You posit the judge could make the bargain - but the judge can only make a bargain when he has something to judge, i.e., after a trial, and that is what the plea bargain is meant to avoid. The entire purpose of a plea bargain is to get a conviction without going into court.

If plea bargaining is being used to keep the justice system from overloading, perhaps the answer might be more judges, and more courtrooms.

A great many people serving life w/o parole are there because they were assured (by the DA's office, of course) that a jury would convict them and give them the DP - but if they cop a plea then the DP would be taken off the table. Many of those people would, had they gone to trial, be serving much lesser sentences for 2nd degree murder or manslaughter, but were terrified into pleading guilty by the threat of the DP. Does that serve the best interests of the state OR the defendant?

Prosecutors love plea bargaining because it makes their jobs easier - it is simpler to terrify some undereducated kid than it is to do the work of trying a case.

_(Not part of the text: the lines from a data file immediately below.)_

MgInAlS4 (Imma, No. 74) by ML-r²SCAN → mean electron effective mass 0.30 electron masses
AmInPuO6 (P-31c, No. 163) by ML-r2SCAN+U → mean electron effective mass 5.9 electron masses
Pb7In16TiO40 (P3) by ML-r²SCAN → mean electron effective mass 0.217 electron masses
La3BeBiS7 (P6_3, No. 173) by ML-r²SCAN → mean electron effective mass 1.30 electron masses
Na3Y2NpSe6 (C2/m, No. 12) by ML-r2SCAN+rVV10 → mean electron effective mass 0.53 electron masses
C14H20Si2NaO2P (Cc, No. 9) by ML-r2SCAN+rVV10 → mean electron effective mass 5.3 electron masses
Sr2Cu2FeScO7 (Ima2, No. 46) by ML-r2SCAN+U → mean electron effective mass 1.73 electron masses
Bi2OSF2 (Pmc21) by ML-r2SCAN+rVV10 → mean electron effective mass 0.60 electron masses
AgUS3 (I-4m2, No. 119) by ML-r2SCAN+rVV10 → mean electron effective mass 7.5 electron masses
Te4Sr3P4 (Immm, No. 71) by ML-r²SCAN → mean electron effective mass 0.34 electron masses
CuAlHf2N4 (P3m1, No. 156) by ML-r²SCAN → mean electron effective mass 0.87 electron masses
Al4Te3S (P6_3mc, No. 186) by ML-r²SCAN → mean electron effective mass 0.49 electron masses
AlZrF7 (Aem2, No. 39) by ML-r²SCAN → mean electron effective mass 4.2 electron masses
VO2(HNbO4)·H2O (P2_1/m, No. 11) by ML-r2SCAN+rVV10 → mean electron effective mass 3.3 electron masses
AlGa2BSe3S3 (P-1) by ML-r2SCAN+rVV10 → mean electron effective mass 0.52 electron masses
C7H9InOS (P1, No. 1) by ML-r2SCAN+rVV10 → mean electron effective mass 3.3 electron masses
C12H20N6O8S2Zn (C2/m, No. 12) by ML-r2SCAN+rVV10 → mean electron effective mass 5.6 electron masses
Y(SeO3)Cl (Pnma, No. 62) by ML-r²SCAN → mean electron effective mass 3.8 electron masses
Cs2CdSn (Cmcm, No. 63) by ML-r²SCAN → mean electron effective mass 0.62 electron masses
C4H14MgN2O10Cr2 (P2_1, No. 4) by ML-r2SCAN+rVV10 → mean electron effective mass 28 electron masses
NaGaCl3 (P2_1/c, No. 14) by ML-r2SCAN+rVV10 → mean electron effective mass 2.9 electron masses
B4H2S (I-43m) by ML-r2SCAN+rVV10 → mean electron effective mass 0.97 electron masses
GaO5NH5I3 (P-1) by ML-r2SCAN+rVV10 → mean electron effective mass 1.87 electron masses
Be2CdPb3F18 (Ima2, No. 46) by ML-r²SCAN → mean electron effective mass 0.79 electron masses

IMO, if your case is too weak to put in front of a jury, don't file it. It it is strong enough to get a conviction on the heaviest possible charge, file for that heaviest possible charge. If it is somewhere in between, THEN, MAYBE you can talk about plea bargaining. But it should be a LAST resort, not the preferred mode.

We are guaranteed a trial by jury by the constitution. Plea-bargaining is a way around that constitutional guarantee, and results in terrorism by the DA's office. That's not justice.